### YOUR ASSIGNMENT:
Only the lines below starting at the one containing "PBEsol on HSE06" and ending at the one containing "A: The calculated bandgap is 0.00 eV." belong in the answer, each copied exactly.

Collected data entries
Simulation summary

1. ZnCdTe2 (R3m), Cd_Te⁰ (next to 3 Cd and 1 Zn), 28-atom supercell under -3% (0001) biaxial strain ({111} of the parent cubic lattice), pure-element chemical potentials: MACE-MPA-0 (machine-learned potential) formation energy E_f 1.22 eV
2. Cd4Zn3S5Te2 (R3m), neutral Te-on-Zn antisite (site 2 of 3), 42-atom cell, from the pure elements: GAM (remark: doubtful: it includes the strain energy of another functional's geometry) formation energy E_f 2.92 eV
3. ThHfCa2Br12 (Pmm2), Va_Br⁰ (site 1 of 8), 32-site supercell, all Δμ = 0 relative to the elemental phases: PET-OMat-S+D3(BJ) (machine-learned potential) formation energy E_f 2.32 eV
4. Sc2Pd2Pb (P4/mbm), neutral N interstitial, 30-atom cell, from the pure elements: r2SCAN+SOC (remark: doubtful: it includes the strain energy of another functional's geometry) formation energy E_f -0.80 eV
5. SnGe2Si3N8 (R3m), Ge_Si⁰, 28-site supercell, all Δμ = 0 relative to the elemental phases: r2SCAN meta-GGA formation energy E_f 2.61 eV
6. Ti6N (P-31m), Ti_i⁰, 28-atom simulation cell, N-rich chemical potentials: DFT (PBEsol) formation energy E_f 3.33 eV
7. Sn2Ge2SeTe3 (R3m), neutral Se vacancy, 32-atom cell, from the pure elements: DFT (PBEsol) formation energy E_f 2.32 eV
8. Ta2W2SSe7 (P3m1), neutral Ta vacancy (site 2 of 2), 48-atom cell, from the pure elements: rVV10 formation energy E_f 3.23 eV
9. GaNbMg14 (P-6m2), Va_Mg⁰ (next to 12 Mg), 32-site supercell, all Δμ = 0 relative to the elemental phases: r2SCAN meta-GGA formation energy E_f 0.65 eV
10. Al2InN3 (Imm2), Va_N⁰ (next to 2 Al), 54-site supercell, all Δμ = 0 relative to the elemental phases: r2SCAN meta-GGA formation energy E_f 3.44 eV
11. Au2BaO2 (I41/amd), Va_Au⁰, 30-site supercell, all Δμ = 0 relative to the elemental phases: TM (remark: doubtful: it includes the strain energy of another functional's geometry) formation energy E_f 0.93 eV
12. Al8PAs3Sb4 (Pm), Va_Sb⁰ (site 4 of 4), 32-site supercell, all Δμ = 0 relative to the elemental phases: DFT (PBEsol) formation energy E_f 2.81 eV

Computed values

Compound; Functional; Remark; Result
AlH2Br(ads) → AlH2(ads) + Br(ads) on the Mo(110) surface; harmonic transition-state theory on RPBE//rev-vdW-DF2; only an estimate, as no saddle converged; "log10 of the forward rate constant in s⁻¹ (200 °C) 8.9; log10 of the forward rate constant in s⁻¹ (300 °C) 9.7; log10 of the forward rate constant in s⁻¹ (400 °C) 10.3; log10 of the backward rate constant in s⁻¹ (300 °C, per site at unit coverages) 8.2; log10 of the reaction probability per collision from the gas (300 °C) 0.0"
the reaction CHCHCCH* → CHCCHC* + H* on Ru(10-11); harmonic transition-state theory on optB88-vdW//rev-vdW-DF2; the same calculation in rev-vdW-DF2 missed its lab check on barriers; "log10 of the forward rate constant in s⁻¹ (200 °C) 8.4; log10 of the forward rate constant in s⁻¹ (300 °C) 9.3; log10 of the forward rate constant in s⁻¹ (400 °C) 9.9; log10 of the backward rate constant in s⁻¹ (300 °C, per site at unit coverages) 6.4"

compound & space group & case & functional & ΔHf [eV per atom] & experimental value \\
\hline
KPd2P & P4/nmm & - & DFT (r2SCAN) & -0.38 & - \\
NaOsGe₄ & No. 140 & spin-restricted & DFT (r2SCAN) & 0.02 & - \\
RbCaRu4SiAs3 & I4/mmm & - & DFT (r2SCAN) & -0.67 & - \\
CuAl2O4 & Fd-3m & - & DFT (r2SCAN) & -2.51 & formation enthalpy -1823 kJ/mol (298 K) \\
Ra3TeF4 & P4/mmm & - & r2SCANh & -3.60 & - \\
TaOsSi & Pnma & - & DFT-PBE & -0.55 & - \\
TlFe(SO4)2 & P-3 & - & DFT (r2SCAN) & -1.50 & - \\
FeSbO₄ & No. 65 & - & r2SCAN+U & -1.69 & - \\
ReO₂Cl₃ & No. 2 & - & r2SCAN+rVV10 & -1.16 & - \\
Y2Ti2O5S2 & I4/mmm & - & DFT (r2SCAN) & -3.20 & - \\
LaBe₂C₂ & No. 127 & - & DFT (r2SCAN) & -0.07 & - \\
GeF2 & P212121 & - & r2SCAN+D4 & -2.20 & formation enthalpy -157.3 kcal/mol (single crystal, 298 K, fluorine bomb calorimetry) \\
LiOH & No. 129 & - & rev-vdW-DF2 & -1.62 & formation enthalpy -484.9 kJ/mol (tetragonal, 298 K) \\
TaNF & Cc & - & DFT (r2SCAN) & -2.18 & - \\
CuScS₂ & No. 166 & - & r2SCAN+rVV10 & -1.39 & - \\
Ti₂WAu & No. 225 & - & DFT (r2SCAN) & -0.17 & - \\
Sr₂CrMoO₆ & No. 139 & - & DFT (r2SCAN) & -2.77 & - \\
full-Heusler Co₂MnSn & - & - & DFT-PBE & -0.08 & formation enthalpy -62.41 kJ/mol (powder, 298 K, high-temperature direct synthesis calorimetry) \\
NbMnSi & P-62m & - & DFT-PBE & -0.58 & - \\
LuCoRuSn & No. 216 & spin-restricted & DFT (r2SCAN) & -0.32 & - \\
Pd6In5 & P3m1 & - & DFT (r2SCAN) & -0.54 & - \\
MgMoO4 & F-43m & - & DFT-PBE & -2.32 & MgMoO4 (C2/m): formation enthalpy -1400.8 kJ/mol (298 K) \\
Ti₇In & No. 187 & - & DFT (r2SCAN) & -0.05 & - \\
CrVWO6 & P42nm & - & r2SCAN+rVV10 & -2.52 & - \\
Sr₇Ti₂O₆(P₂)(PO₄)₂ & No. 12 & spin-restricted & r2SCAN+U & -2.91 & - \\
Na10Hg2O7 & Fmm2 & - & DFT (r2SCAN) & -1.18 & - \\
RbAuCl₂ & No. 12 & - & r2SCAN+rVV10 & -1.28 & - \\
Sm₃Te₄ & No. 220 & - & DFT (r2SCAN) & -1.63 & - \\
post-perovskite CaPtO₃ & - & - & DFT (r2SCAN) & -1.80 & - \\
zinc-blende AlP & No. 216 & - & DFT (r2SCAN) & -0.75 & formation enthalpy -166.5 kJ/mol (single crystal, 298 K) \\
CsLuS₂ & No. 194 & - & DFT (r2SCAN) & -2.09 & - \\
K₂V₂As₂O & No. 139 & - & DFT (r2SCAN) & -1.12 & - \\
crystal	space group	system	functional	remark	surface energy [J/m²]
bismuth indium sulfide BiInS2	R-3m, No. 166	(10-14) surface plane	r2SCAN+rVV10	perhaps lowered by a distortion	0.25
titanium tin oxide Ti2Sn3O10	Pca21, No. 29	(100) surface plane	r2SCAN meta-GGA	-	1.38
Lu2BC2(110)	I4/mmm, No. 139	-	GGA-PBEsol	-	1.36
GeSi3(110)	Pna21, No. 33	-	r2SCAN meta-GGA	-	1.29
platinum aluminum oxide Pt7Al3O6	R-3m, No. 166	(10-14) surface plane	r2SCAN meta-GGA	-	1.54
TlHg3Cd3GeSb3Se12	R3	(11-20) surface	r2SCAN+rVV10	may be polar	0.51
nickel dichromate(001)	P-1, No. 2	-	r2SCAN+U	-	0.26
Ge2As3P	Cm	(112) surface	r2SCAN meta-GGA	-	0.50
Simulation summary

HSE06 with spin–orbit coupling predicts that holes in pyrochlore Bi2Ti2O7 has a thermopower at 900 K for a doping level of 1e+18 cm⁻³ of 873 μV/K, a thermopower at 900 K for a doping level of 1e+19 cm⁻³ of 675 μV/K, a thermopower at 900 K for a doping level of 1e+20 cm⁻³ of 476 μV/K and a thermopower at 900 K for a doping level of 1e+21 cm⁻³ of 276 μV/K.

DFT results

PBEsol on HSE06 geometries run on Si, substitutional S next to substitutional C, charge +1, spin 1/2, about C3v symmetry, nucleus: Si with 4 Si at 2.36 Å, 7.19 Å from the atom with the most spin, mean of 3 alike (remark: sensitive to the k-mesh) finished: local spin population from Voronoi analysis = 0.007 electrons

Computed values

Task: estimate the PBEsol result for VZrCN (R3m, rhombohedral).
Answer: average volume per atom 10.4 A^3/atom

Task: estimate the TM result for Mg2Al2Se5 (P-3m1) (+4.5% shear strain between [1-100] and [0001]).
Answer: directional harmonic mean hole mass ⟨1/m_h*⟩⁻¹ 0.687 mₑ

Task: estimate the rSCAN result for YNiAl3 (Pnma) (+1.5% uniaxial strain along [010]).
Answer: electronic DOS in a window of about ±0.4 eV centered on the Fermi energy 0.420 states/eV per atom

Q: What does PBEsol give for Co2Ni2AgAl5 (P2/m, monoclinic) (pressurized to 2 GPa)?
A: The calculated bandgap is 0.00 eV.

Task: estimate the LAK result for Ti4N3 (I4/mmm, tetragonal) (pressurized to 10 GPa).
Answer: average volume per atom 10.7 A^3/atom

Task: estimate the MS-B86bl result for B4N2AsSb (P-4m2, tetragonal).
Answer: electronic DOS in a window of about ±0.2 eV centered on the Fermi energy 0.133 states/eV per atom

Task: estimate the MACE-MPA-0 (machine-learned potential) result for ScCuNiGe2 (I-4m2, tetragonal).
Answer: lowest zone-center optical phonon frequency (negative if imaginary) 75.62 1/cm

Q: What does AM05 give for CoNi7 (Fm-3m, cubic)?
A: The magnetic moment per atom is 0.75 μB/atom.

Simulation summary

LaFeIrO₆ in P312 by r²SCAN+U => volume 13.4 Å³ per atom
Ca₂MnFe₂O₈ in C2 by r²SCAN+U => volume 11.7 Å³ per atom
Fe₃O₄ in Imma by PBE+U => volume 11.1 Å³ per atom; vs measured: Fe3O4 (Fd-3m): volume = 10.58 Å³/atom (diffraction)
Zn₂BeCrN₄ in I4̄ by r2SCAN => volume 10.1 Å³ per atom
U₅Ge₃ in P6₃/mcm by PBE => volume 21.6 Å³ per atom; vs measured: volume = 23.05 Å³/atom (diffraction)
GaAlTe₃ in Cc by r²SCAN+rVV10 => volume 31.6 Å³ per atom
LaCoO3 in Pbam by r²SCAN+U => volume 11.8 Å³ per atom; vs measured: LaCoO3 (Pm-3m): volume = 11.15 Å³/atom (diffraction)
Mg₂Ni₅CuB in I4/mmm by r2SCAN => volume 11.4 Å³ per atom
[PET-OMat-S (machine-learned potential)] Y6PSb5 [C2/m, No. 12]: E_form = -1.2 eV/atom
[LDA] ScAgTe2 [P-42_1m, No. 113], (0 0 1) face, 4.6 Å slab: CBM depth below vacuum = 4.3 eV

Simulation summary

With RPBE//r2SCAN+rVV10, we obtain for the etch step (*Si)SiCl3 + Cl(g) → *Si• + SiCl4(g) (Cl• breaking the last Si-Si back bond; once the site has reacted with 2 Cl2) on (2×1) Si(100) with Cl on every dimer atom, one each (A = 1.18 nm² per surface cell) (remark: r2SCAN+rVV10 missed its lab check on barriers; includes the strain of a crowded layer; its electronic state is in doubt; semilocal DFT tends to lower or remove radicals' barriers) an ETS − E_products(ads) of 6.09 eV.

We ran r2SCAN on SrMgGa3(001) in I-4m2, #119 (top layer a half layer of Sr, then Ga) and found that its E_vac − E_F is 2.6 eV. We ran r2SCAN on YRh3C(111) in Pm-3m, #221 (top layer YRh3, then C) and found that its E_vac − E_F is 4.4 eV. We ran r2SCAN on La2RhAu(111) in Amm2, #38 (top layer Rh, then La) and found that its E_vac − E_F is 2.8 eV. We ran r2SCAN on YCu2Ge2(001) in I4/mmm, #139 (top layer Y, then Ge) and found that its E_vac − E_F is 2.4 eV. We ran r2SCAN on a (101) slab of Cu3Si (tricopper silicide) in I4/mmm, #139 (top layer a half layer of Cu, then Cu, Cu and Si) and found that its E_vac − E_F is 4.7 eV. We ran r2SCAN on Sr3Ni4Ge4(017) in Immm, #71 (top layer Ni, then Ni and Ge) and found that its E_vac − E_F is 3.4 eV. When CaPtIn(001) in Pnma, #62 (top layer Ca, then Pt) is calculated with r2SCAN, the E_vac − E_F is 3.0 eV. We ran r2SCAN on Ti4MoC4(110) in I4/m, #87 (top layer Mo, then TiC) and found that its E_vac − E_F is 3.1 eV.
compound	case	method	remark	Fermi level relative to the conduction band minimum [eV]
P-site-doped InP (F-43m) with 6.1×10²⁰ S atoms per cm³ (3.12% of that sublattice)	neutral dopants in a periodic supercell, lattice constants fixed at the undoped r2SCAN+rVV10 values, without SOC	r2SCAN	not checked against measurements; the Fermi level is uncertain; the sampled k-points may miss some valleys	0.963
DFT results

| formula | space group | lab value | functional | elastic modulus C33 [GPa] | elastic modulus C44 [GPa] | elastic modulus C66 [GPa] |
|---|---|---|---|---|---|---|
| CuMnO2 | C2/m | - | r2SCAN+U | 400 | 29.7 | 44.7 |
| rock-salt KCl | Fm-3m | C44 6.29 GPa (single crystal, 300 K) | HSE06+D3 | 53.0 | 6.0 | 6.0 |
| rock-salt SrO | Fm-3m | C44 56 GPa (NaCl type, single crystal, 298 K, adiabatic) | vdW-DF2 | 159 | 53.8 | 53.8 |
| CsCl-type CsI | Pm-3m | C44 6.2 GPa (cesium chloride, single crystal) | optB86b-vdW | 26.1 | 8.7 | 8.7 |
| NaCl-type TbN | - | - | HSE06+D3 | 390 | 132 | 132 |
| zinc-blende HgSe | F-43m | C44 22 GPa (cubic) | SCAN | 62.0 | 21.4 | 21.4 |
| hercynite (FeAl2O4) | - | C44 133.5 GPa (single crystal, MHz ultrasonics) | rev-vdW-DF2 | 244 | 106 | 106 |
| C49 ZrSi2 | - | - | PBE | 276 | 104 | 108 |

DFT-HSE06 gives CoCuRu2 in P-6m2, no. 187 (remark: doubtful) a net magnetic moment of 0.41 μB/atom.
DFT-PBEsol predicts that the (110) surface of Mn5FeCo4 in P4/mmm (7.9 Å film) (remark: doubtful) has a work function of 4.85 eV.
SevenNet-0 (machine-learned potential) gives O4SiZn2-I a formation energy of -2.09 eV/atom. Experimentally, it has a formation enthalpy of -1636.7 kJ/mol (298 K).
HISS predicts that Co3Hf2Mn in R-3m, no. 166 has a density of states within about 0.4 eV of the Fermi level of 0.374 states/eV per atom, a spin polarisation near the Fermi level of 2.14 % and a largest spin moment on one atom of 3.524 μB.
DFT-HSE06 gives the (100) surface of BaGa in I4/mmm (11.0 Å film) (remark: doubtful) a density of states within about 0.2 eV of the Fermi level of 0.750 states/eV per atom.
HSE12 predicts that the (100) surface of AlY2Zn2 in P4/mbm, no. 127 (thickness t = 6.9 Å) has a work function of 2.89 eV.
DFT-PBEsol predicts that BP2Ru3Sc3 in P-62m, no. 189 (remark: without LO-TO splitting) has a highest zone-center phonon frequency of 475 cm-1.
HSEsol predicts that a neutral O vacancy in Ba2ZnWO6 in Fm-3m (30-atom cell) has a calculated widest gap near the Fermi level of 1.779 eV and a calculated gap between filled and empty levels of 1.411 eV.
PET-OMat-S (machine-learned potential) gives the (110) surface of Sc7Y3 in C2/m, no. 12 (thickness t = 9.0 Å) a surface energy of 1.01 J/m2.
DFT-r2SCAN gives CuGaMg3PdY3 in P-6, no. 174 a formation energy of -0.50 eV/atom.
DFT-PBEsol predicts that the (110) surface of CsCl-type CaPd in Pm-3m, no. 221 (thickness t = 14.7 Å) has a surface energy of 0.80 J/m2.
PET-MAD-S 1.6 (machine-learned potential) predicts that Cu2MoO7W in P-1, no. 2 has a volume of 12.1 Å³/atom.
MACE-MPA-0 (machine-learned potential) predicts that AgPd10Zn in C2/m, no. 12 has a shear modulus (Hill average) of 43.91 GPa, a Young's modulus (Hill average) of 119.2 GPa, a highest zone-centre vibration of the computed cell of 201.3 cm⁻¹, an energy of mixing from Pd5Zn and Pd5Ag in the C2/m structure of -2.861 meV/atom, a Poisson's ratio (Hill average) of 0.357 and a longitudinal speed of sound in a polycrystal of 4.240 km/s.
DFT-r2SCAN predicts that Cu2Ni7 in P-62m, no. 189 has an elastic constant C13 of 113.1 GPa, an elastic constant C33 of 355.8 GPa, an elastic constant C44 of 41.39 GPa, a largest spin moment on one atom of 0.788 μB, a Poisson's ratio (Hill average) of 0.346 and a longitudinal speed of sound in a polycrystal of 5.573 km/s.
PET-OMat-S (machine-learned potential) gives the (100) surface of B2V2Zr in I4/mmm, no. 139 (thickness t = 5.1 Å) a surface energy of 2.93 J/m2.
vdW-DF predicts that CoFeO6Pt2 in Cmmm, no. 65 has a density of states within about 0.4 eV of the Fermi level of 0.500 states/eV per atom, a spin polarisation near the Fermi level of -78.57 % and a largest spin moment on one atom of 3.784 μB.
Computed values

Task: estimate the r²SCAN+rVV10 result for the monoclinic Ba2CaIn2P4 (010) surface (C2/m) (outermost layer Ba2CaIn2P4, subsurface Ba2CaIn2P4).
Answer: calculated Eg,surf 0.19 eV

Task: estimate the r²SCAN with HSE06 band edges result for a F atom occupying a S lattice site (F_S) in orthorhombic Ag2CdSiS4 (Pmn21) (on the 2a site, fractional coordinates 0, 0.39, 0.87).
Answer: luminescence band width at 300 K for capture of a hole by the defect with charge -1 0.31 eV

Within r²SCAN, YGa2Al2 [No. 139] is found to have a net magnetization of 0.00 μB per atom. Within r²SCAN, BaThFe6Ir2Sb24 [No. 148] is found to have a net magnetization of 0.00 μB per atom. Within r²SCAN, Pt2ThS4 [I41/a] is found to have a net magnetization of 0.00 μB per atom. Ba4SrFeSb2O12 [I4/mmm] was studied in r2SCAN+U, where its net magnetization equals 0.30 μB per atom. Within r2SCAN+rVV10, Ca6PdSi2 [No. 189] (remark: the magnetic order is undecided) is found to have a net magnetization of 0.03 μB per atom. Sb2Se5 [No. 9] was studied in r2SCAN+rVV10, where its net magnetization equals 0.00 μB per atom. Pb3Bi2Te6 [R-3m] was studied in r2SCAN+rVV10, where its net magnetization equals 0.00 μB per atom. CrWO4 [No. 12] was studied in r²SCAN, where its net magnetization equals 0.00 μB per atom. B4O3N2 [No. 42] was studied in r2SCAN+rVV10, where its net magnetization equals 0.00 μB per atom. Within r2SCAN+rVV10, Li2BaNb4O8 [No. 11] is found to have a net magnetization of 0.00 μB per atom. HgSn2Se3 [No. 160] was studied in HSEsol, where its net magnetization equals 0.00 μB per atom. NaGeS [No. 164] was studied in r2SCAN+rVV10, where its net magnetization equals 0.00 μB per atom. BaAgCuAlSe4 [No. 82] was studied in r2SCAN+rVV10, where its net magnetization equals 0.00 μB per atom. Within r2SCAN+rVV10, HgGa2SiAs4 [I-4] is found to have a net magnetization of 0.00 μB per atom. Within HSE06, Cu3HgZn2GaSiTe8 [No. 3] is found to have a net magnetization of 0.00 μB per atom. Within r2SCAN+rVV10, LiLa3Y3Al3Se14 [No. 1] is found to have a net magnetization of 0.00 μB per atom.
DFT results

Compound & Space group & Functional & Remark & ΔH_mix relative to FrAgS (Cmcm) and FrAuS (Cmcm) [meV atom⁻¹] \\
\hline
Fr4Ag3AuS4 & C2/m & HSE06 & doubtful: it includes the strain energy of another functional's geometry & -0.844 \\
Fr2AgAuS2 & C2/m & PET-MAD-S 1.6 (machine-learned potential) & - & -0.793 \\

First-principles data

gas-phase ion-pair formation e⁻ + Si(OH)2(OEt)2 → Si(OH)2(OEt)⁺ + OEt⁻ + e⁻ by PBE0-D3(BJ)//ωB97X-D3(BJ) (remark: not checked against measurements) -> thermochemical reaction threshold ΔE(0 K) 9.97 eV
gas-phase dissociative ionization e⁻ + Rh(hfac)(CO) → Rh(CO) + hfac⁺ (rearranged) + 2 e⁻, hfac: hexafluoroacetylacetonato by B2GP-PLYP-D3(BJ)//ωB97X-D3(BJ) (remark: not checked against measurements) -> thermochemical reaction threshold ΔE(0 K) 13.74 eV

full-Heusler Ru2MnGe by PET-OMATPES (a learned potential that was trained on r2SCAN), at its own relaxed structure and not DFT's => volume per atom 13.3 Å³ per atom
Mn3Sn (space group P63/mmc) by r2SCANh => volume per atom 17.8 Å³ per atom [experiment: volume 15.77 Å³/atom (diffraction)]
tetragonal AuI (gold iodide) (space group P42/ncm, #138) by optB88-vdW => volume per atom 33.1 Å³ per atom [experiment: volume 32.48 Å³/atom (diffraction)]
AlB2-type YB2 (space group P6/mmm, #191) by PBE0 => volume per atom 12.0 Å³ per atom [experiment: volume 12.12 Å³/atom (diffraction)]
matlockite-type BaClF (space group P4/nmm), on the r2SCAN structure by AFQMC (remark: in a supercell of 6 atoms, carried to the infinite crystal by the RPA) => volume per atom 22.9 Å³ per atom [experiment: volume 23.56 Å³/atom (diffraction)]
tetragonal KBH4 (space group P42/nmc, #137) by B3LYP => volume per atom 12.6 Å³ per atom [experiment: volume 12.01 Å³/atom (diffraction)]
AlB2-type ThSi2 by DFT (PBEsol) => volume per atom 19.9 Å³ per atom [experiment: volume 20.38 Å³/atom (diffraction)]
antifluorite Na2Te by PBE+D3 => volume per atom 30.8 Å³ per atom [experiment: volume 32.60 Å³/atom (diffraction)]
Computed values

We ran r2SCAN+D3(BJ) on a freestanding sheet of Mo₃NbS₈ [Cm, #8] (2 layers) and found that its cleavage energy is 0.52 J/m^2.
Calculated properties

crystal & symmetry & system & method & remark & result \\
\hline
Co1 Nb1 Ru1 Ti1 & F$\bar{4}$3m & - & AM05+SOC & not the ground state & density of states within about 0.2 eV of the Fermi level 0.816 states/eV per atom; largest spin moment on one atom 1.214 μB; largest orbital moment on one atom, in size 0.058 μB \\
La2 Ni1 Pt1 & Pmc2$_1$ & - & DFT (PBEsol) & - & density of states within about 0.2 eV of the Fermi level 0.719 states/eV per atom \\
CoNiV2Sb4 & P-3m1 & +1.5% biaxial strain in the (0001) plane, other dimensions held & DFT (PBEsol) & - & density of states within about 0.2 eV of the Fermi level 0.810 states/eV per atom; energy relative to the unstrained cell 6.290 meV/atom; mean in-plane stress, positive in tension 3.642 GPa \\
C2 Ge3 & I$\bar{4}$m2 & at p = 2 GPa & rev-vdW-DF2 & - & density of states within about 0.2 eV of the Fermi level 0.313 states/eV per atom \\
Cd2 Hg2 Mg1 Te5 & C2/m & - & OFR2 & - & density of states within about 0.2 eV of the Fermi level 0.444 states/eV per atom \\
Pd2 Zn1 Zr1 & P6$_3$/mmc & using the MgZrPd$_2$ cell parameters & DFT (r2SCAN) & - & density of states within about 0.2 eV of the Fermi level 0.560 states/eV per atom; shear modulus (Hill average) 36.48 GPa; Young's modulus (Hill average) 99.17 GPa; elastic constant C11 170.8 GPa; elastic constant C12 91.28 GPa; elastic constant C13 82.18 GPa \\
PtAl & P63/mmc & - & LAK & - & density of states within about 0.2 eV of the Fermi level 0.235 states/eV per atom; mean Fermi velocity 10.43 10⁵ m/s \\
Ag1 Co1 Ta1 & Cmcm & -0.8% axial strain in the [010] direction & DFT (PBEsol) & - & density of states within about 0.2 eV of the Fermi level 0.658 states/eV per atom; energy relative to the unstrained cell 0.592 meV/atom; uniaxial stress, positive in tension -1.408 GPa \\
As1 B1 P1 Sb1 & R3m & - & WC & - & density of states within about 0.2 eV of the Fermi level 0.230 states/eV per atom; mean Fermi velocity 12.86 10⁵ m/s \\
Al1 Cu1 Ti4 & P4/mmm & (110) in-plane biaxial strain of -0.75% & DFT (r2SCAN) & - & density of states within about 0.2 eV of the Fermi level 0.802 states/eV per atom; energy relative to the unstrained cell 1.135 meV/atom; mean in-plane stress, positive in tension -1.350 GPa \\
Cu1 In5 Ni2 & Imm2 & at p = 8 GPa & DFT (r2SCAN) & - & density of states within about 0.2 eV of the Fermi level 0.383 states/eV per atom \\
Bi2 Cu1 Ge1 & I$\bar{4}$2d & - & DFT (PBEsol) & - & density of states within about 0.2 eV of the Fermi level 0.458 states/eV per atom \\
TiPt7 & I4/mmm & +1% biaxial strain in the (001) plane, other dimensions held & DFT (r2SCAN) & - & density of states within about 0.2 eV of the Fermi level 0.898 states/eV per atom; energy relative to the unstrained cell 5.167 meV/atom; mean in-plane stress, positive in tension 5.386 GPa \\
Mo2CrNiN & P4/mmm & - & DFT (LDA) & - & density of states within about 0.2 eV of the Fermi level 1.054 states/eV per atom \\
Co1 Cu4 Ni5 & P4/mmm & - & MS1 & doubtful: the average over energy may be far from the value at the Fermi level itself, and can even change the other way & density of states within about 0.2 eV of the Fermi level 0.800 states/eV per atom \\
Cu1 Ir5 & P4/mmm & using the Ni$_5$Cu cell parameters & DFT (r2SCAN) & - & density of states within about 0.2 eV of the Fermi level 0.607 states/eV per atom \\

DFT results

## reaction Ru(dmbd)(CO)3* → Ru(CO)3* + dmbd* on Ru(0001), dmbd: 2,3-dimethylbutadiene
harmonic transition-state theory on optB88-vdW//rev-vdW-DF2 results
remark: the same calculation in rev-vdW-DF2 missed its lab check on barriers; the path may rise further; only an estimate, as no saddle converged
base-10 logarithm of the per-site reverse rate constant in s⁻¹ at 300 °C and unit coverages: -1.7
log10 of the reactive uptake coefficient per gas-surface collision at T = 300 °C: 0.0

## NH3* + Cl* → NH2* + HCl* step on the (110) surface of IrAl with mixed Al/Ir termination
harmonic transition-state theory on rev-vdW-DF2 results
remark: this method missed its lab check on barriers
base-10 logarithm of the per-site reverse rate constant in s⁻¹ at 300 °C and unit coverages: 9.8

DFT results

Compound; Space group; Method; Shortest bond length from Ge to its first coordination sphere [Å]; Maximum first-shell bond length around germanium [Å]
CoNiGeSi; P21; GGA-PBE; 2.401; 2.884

### OUTPUT BELOW:
PBEsol on HSE06 geometries run on Si, substitutional S next to substitutional C, charge +1, spin 1/2, about C3v symmetry, nucleus: Si with 4 Si at 2.36 Å, 7.19 Å from the atom with the most spin, mean of 3 alike (remark: sensitive to the k-mesh) finished: local spin population from Voronoi analysis = 0.007 electrons

Computed values

Task: estimate the PBEsol result for VZrCN (R3m, rhombohedral).
Answer: average volume per atom 10.4 A^3/atom

Task: estimate the TM result for Mg2Al2Se5 (P-3m1) (+4.5% shear strain between [1-100] and [0001]).
Answer: directional harmonic mean hole mass ⟨1/m_h*⟩⁻¹ 0.687 mₑ

Task: estimate the rSCAN result for YNiAl3 (Pnma) (+1.5% uniaxial strain along [010]).
Answer: electronic DOS in a window of about ±0.4 eV centered on the Fermi energy 0.420 states/eV per atom

Q: What does PBEsol give for Co2Ni2AgAl5 (P2/m, monoclinic) (pressurized to 2 GPa)?
A: The calculated bandgap is 0.00 eV.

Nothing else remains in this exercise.